5th February 2020
Sea level rise could reshape the United States and trigger migration inland
Using a machine learning algorithm, scientists have found that climate change-driven sea level rise could trigger a mass migration of Americans to inland cities in the coming decades.
When Hurricane Harvey slammed into the Texas coastline in 2017, displaced residents flocked inland, trying to rebuild their lives in the disaster's aftermath. Within decades, the same thing could happen at a much larger scale due to rising sea levels, according to a new study led by Assistant Professor Bistra Dilkina from the University of Southern California's (USC) Viterbi School of Engineering.
The study, published in the journal PLOS ONE, is the first to use machine learning to project migration patterns resulting from sea level rise. The researchers found the impact of rising oceans will ripple across the country – beyond coastal areas at risk of flooding – as large numbers of affected people move inland.
In the US alone, 13 million people could be forced to relocate due to rising sea levels by 2100. As a result, cities throughout the country will grapple with an influx of new populations. The effects may include more competition for jobs, increased housing prices, and more pressure on infrastructure networks.
“Sea level rise will affect every county in the US, including inland areas,” says Dilkina, Assistant Professor in computer science at USC and associate director of USC’s Center for AI for Society. “We hope that this research will empower urban planners and local decision-makers to prepare to accept populations displaced by sea level rise. Our findings indicate that everybody should care about sea-level rise, whether they live on the coast or not. This is a global impact issue.”
Atlanta, Dallas, Denver, Las Vegas and other land-locked cities will be among the most popular choices for relocation, according to Dilkina's team. As shown on the map earlier, their model also predicts that suburban and rural areas in the Midwest will experience a disproportionately large influx of people relative to their smaller local populations.
Sea level rise is caused primarily by two factors: added water from melting ice sheets and glaciers, and the expansion of seawater as it warms. Within just the next few decades, hundreds of thousands homes on the US coast will be flooded. By the end of the century, a global sea level rise of up to 2 m (6 feet) would redraw the coastline of southern Florida, parts of North Carolina and Virginia and most of Boston and New Orleans.
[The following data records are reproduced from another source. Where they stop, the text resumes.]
Computed values

crystal	symmetry	system	method	remark	result
half-Heusler TiNiGe	No. 216	-	DFT-r2SCAN	-	formation energy per atom -0.8 eV/atom
hexagonal NaSnN	No. 186	uniaxial [0001] strain of -3%, laterally clamped	GW (G0W0@PBE)	-	calculated electronic band gap 1.7 eV
cubic MnFe	No. 221	uniaxial [111] strain of -1.5%	WC	-	DOS near E$_F$ (about ±0.2 eV) 1.121 states/eV per atom; Fermi velocity averaged over the Fermi surface 3.086 10⁵ m/s; degree of spin polarisation around E$_F$ 54.93 %; largest local spin magnetic moment μ$_{spin}$ 1.610 μ_B
orthorhombic TiTa	No. 65	-	DFT (LDA)	without LO-TO splitting	top zone-centre optical mode 168 1/cm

formula, space group, system, theory, remark, result, lab value
Nb2S10Sn3, C2/m, "nanosheet, 2 ML", rev-vdW-DF2, -, ionisation energy 6.15 eV, -
Cu2OSc6, P21/c, "neutral O vacancy, 36 atoms per supercell, pure elements as reference", DFT-HSE06, doubtful: it includes the strain energy of another functional's geometry, formation energy E_f 6.42 eV, -
AlInN4Sc2, R3m, "substitutional C impurity at the N site (next to 3 Al and 3 In), on 1 of 16 sublattice sites", DFT-HSE06, -, calculated energy of the lowest unoccupied state relative to the highest occupied state 0.000 eV, -
Au4Mg6Sr, P-6m2, "neutral Au vacancy (9-fold site), 33 atoms per supercell, pure elements as reference", rev-vdW-DF2, doubtful: it includes the strain energy of another functional's geometry, formation energy E_f 2.19 eV, -
Li6BiSb, C2/m, -, DFT-PBEsol, -, E_f -0.60 eV per atom, -
Sc2Se3, C2/c, -, DFT-HSE06, -, calculated widest DOS gap near the Fermi level E_F 1.401 eV; calculated energy of the lowest unoccupied state relative to the highest occupied state 1.401 eV, Sc2Se3 (Fddd): band gap = 2.13 eV
C3HfN3Nb5, P3m1, "substitutional Pb impurity at the Hf site, on 1 of 4 sublattice sites", PET-OMAD-S (machine-learned potential), -, substitution energy E_sub 7.86 eV, -
IrPd, Fddd, -, DFT-PBEsol, -, electronic density of states near the Fermi level (within about 0.4 eV) 1.135 states/eV per atom; G_Hill 132.9 GPa; Hill-averaged Young's modulus 347.1 GPa; isotropic Poisson ratio (VRH) 0.306; longitudinal sound speed in the polycrystalline material 5.213 km s⁻¹; transverse acoustic velocity v_T in polycrystalline form 2.756 km s⁻¹, -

orthorhombic GaOSc₃ (space group #47) was studied in HISS (remark: doubtful: it includes the strain energy of another functional's geometry), where its relative energy vs. the Pm-3m polymorph equals 53.12 meV atom⁻¹.
Within PET-OMAD-S (machine-learned potential), trigonal N₂TaV (space group #150) is found to have an elastic stiffness constant C44 of 186.5 GPa, a Voigt-Reuss-Hill Poisson ratio ν_VRH of 0.262, a polycrystalline longitudinal elastic wave velocity v_l of 7.029 km s⁻¹, an isotropic aggregate V_S of 3.993 km s⁻¹ and a Debye temperature from elastic constants of 607.9 K.
Within evGW@r2SCAN, ZrSe2I2 (space group C2/m) (+2% biaxial strain in the (001) plane) is found to have a calculated minimum vertical band gap of 2.654 eV.
EuB2 (space group I4/mmm) was studied in PBEsol+U (remark: not the ground state), where its magnetic moment equals 2.23 Bohr magnetons per atom.
Within EAM (force field), Mo2CoPt5 (space group Amm2) is found to have an atomic volume of 14.9 Å³/atom.
Within OFR2, full-Heusler NbFe2Al (space group Fm-3m) (+2% biaxial strain in the (110) plane) is found to have a strain energy per atom of 13.23 meV atom⁻¹ and an avg. in-plane stress (+ = tension) of 8.580 GPa.
Within SG4, antifluorite dimagnesium silicide (external pressure of 1.5 GPa) is found to have a lowest zone-center optical phonon frequency (negative if imaginary) of 269.8 1/cm.
Within PET-OMat-S (machine-learned potential), trigonal AlCo₂Si₂ (space group #164) (biaxially strained by +3% in the (0001) plane) (remark: without LO-TO splitting) is found to have a maximum zone-center phonon frequency (no LO-TO splitting) of 438 1/cm.
Within r2SCAN, rhombohedral Al₂CO (aluminium monoxycarbide) (space group #166) (external pressure of 12 GPa) is found to have an atomic volume of 9.4 Å³/atom.
tetragonal BeCdHg₂Te₄ (space group #82) was studied in HSE06, where its E_f equals -0.39 eV atom⁻¹.
rhombohedral Al₃GaInSb₅ (space group #160) was studied in LDA, where its E_f equals -0.16 eV atom⁻¹.
BaV2PdO8 (space group P-3) (+1% biaxial strain in the (11-20) plane) was studied in r2SCAN, where its ε_zz (z normal to the (11-20) plane) equals -0.564 %.
Within PBEsol, rhombohedral BiBrCaSr (space group #160) (remark: without LO-TO splitting) is found to have a maximum zone-center phonon frequency (no LO-TO splitting) of 169 1/cm.
Within Stillinger-Weber (force field), trigonal Cd₃S₂Te₄Zn₃ (space group #156) is found to have a bulk modulus B of 55 GPa.
tetragonal AsNbTi (space group #129) was studied in MS-PBEl (remark: doubtful: it includes the strain energy of another functional's geometry), where its E_f equals -0.70 eV atom⁻¹.
Within SevenNet-0 (machine-learned potential), MnZnGe (space group P4/nmm) (remark: not the ground state; without LO-TO splitting) is found to have a maximum zone-center phonon frequency (no LO-TO splitting) of 228 1/cm.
crystal & system & method & remark & anharmonic vibrational frequency in the Morse approximation [1/cm] \\
\hline
a-SiO$_{2}$ (4.1 OH/nm²) & band of the O-H stretch of weakly hydrogen-bonded OH bonded to Si (2 modes per cell) at the reacting site after the step O-H* + O-MoCl4* → (O)2MoCl3* + HCl (earlier: MoCl5 binds at O-H and loses Cl as HCl), supercell cross-section 1.5 nm² & r2SCAN+rVV10 & such values missed their lab check in r2SCAN+rVV10; one small patch, and a learned potential made the glass; the product may have lower forms; rough for a hydrogen-bonded group & 3490 \\
β-Si$_{3}$N$_{4}$(0001) covered with NH$_{2}$ (6.0 nm⁻²) and NH (6.0 nm⁻²) & band of the N-H stretch of hydrogen-bonded NH bonded to two Si (mixed with the antisymmetric C-H stretch of CH2 bonded to C and Si; the lower in wavenumber of 2 such; 2 modes per cell) at the reacting site after the step N-H* + Si(nPr)Cl3 → N-Si(nPr)Cl2* + HCl, supercell cross-section 1.5 nm² & r2SCAN+rVV10 & such values missed their lab check in r2SCAN+rVV10; the product may have lower forms; rough for a hydrogen-bonded group & 2861 \\
AlN(10-10) surface with each top-layer Al capped by one NH$_{2}$ and each top-layer N by one H & band of the antisymmetric N-H stretch of weakly hydrogen-bonded NH2 bonded to Al (one mode per cell) at the reacting site after the step N-H* + Hf(NMe2)4 → N-Hf(NMe2)3* + HNMe2, supercell cross-section 0.9 nm² & r2SCAN+rVV10 & noisy force constants; the product may have lower forms; rough for a hydrogen-bonded group & 3401 \\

[r2SCAN+U] NiCdF₄ (P4̄2₁m): formation energy = -2.37 eV atom⁻¹
[HSE] NiCrO₅As (C2/c): formation energy = -1.68 eV atom⁻¹
[r²SCAN] Cu2CoSiS4 (I-42m): formation energy = -0.56 eV atom⁻¹
[GGA-PBE] cubic ZrMnF₆ (Fm3̄m): formation energy = -3.24 eV atom⁻¹
[r2SCAN+rVV10] TiNaF₅ (P2₁/m): formation energy = -3.49 eV atom⁻¹
[r²SCAN] ReCo2Be20 (Fd-3m): formation energy = -0.13 eV atom⁻¹
[r²SCAN] LaAu2GaSi (I4mm): formation energy = -0.72 eV atom⁻¹
[r2SCAN+rVV10] Pb₅PdRb₂ (Cmcm): formation energy = -0.23 eV atom⁻¹
[r²SCAN] Zn₄CsSb₃ (P4/mmm): formation energy = -0.24 eV atom⁻¹
[GGA-PBE] PbCs (C2/c): formation energy = -0.25 eV atom⁻¹
[rev-vdW-DF2] OsNCl3 (P42nm): formation energy = -0.29 eV atom⁻¹
[r2SCAN+U] Na5Fe4(O2)(PO4)5 (C2): formation energy = -2.18 eV atom⁻¹
[r2SCAN+rVV10] Br₂O₃ (P1): formation energy = 0.30 eV atom⁻¹
[r2SCAN+U] Mn₂CuF₆ (P2/c): formation energy = -2.55 eV atom⁻¹
[r²SCAN] MgSr₂H₆ (P3̄m1): formation energy = -0.54 eV atom⁻¹
[r2SCAN+rVV10] BiAuBr6 (P42/m): formation energy = -0.44 eV atom⁻¹
[HSE] Dion–Jacobson Nb₃Sr₂RbO₁₀: formation energy = -2.89 eV atom⁻¹
[r²SCAN] ReMnRa₂O₆ (P3̄m1): formation energy = -2.36 eV atom⁻¹
[HSE] KCaCO₃F (P6̄m2): formation energy = -2.52 eV atom⁻¹
[GGA-PBE] SnCoZr (P6̄2m): formation energy = -0.47 eV atom⁻¹
[r2SCAN+rVV10] MnPS₃ (C2/m): formation energy = -0.67 eV atom⁻¹
[r2SCAN+rVV10] PtTl₂S₂ (Pnma): formation energy = -0.43 eV atom⁻¹
[r²SCAN] Zn₂N₂H₂ (C2): formation energy = -0.14 eV atom⁻¹
[r2SCAN+rVV10] Ni₂SeBr₂ (P6₃/mmc): formation energy = -0.56 eV atom⁻¹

Within PET-OMat-S (machine-learned potential), tin at the ruthenium position (SnRu) in hexagonal Ti4RuAlN2 [No. 187] (substituted fraction x = 1/4) is found to have a substitution energy of 0.09 eV.

Within r²SCAN+rVV10, nickel at the carbon position (NiC) in monoclinic Ag2CO3 (substituted fraction x = 1/6) (remark: doubtful: it includes the strain energy of another functional's geometry) is found to have a substitution energy of 3.86 eV.

Within r2SCAN, Au substituting for Pd (4-fold site) in Y2Pd3AgAl4 [C222] (1 in 9) is found to have a substitution energy of 0.26 eV.

Within PBEsol, Mn substituting for Co (next to 2 Co and 10 Cu) in Co2PtCu5 [Cmmm] (1 in 8) is found to have a substitution energy of -0.38 eV.

Gold at the magnesium position (AuMg) in orthorhombic MgZn3Si2O8 [No. 44] (substituted fraction x = 1/4) was studied in r2SCAN, where its substitution energy equals 7.81 eV.

Iron at the iridium position (FeIr) in tetragonal Sr2IrCoSi2 [No. 115] (substituted fraction x = 1/4) was studied in MS1 (remark: doubtful: it includes the strain energy of another functional's geometry), where its substitution energy equals 1.45 eV.

Within PBEsol, palladium at the iron position (PdFe) in D019 Fe3Ga (substituted fraction x = 1/18) is found to have a substitution energy of -0.08 eV.

Rhodium at the aluminum position (RhAl) (site 2 of 2) in D022 NbAl3 [No. 139] (substituted fraction x = 1/27) was studied in r2SCAN, where its substitution energy equals 0.23 eV.

Arsenic at the tellurium position (AsTe) in cubic Be3ZnTe4 [No. 215] (substituted fraction x = 1/32) was studied in PBEsol+D3(BJ) (remark: doubtful: it includes the strain energy of another functional's geometry), where its substitution energy equals 1.07 eV.

Within HSE06, titanium at the palladium position (TiPd) in MnP-type PdSi (substituted fraction x = 1/16) (remark: doubtful: it includes the strain energy of another functional's geometry) is found to have a substitution energy of 0.72 eV.

Within HSE06, Li substituting for Ag in PdAg3 [P63/mmc] (1 in 18) is found to have a substitution energy of -0.66 eV.

Within r2SCAN, bromine at the oxygen position (BrO) in tetragonal Ba2OTe [No. 129] (substituted fraction x = 1/8) (remark: doubtful) is found to have a substitution energy of 3.20 eV.

Strontium at the lanthanum position (SrLa) in orthorhombic La2Pt3GaSi4 [No. 21] (substituted fraction x = 1/6) was studied in PET-OMAD-S (machine-learned potential), where its substitution energy equals 0.99 eV.

Bromine at the tellurium position (BrTe) (next to 1 Ac, 3 Na and 2 Sb) in monoclinic Na2AcSbTe4 [No. 10] (substituted fraction x = 1/16) was studied in HSE06 (remark: doubtful: it includes the strain energy of another functional's geometry), where its substitution energy equals -0.63 eV.

Within HSE06, antimony at the tantalum position (SbTa) (site 3 of 3) in rhombohedral Ta5NbN3 [No. 146] (substituted fraction x = 1/20) is found to have a substitution energy of 3.59 eV.

Platinum at the zinc position (PtZn) in stannite Cu2ZnSiTe4 [No. 121] (substituted fraction x = 1/4) was studied in PBEsol (remark: doubtful), where its substitution energy equals 0.89 eV.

gas-phase dissociative ionization e⁻ + Al(OMe) → Al⁺ + OCH3 + 2 e⁻ / ωB97M-V//ωB97X-D3(BJ) (remark: not checked against measurements) / minimum energy thermochemically required for the reaction at 0 K: 10.73 eV
the gas-phase ion-pair formation e⁻ + Ta(NMe2)4 → Ta(NMe2)3⁺ + NMe2⁻ + e⁻ / PBE0-D3(BJ)//ωB97X-D3(BJ) (remark: not checked against measurements) / minimum energy thermochemically required for the reaction at 0 K: 8.01 eV
gas-phase electron-impact dissociative ionization CHFClBr + e⁻ → Br⁺ + CHFCl + 2e⁻ / CCSD(T)//ωB97X-D3(BJ) / minimum energy thermochemically required for the reaction at 0 K: 14.40 eV
gas-phase electron-impact dissociative ionization CFCl₂I + e⁻ → F⁺ + CCl₂I + 2e⁻ / B2GP-PLYP-D3(BJ)//ωB97X-D3(BJ) (remark: this method's mean absolute error is over its lab check's limit) / minimum energy thermochemically required for the reaction at 0 K: 21.67 eV
gas-phase electron-impact dissociative ionization WF₃(NH₂) + e⁻ → NH₂⁺ + WF₃ + 2e⁻ / CCSD(T)//ωB97X-D3(BJ) (remark: not checked against measurements; a ground state's spin is unsure) / minimum energy thermochemically required for the reaction at 0 K: 14.94 eV
gas-phase dissociative electron attachment e⁻ + GeMe(CF3) → Ge(CF3)⁻ + CH3 / ωB97M-V//ωB97X-D3(BJ) (remark: not checked against measurements) / minimum energy thermochemically required for the reaction at 0 K: 1.15 eV
the gas-phase dissociative ionization e⁻ + PtCl2(CO)2 → PtCl(CO)2⁺ + Cl + 2 e⁻ / B2GP-PLYP-D3(BJ)//ωB97X-D3(BJ) (remark: not checked against measurements) / minimum energy thermochemically required for the reaction at 0 K: 11.79 eV
the gas-phase dissociative ionization e⁻ + ZrCp(OH)3 → ZrCp(OH)2⁺ + OH + 2 e⁻ / B2GP-PLYP-D3(BJ)//ωB97X-D3(BJ) (remark: not checked against measurements) / minimum energy thermochemically required for the reaction at 0 K: 10.97 eV
the gas-phase dissociative ionization e⁻ + GaH3(SMe2) → GaH3 + Me2S⁺ + 2 e⁻ / CCSD(T)//ωB97X-D3(BJ) (remark: not checked against measurements) / minimum energy thermochemically required for the reaction at 0 K: 9.38 eV
gas-phase DEA channel AlBr₃(py) + e⁻ → Br⁻ + AlBr₂(py), py: pyridine / ωB97M-V//ωB97X-D3(BJ) (remark: not checked against measurements) / minimum energy thermochemically required for the reaction at 0 K: 1.38 eV
gas-phase dissociative electron attachment e⁻ + BCl(NEtMe) → BCl⁻ + NEtMe / r²SCAN-D4//ωB97X-D3(BJ) (remark: not checked against measurements) / minimum energy thermochemically required for the reaction at 0 K: 3.63 eV
gas-phase dissociative ionization e⁻ + InMe2(SiCl3) → InMe2⁺ + SiCl3 + 2 e⁻ / r²SCAN-D4//ωB97X-D3(BJ) (remark: not checked against measurements) / minimum energy thermochemically required for the reaction at 0 K: 8.46 eV
gas-phase dissociative ionization e⁻ + HfCl2(NMe2)2 → HfCl(NMe2)2⁺ + Cl + 2 e⁻ / B2GP-PLYP-D3(BJ)//ωB97X-D3(BJ) (remark: not checked against measurements) / minimum energy thermochemically required for the reaction at 0 K: 11.44 eV
PH⁻ formation through loss of neutral SiH₃ in DEA to gaseous PH(SiH₃) / r²SCAN-D4//ωB97X-D3(BJ) (remark: not checked against measurements) / minimum energy thermochemically required for the reaction at 0 K: 1.76 eV
gas-phase dissociative electron attachment e⁻ + GaMe2(PH3) → GaMe(PH3) + CH3⁻ / r²SCAN-D4//ωB97X-D3(BJ) (remark: not checked against measurements) / minimum energy thermochemically required for the reaction at 0 K: 1.81 eV
gas-phase ion-pair formation e⁻ + InMe(nPr) → InMe⁻ + nPr⁺ (rearranged) + e⁻ / B2GP-PLYP-D3(BJ)//ωB97X-D3(BJ) (remark: not checked against measurements) / minimum energy thermochemically required for the reaction at 0 K: 7.94 eV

To predict the trajectory of sea level rise migration, the researchers took existing projections of rising sea levels and combined this with population projections. Based on migration patterns after Hurricane Katrina and Hurricane Rita, the team trained machine learning models (a subset of artificial intelligence) to predict where people would relocate.
“We talk about rising sea levels, but the effects go much further than those directly affected on the coasts,” said Caleb Robinson, a USC visiting doctoral researcher from Georgia Tech advised by Dilkina. “We wanted to look not only at who would be displaced, but also where they would go.”
As expected, the researchers found the greatest effects of sea level rise migration will be felt by inland areas immediately adjacent to the coast, as well as urban areas in the southeast US. But their model also showed more incoming migrants to Houston and Dallas than previous studies, which flagged Austin as the top destination for climate migrants from the southeastern coast. This result, conclude the researchers, shows that population movement under climate change will not necessarily follow previously established patterns. In other words: it is not business as usual.
Sea level rise could also reroute people relocating from unaffected areas. Counties surrounding Los Angeles, in particular, could see tens of thousands of migrants whose preferred coastal destinations are now flooded choosing alternative destinations.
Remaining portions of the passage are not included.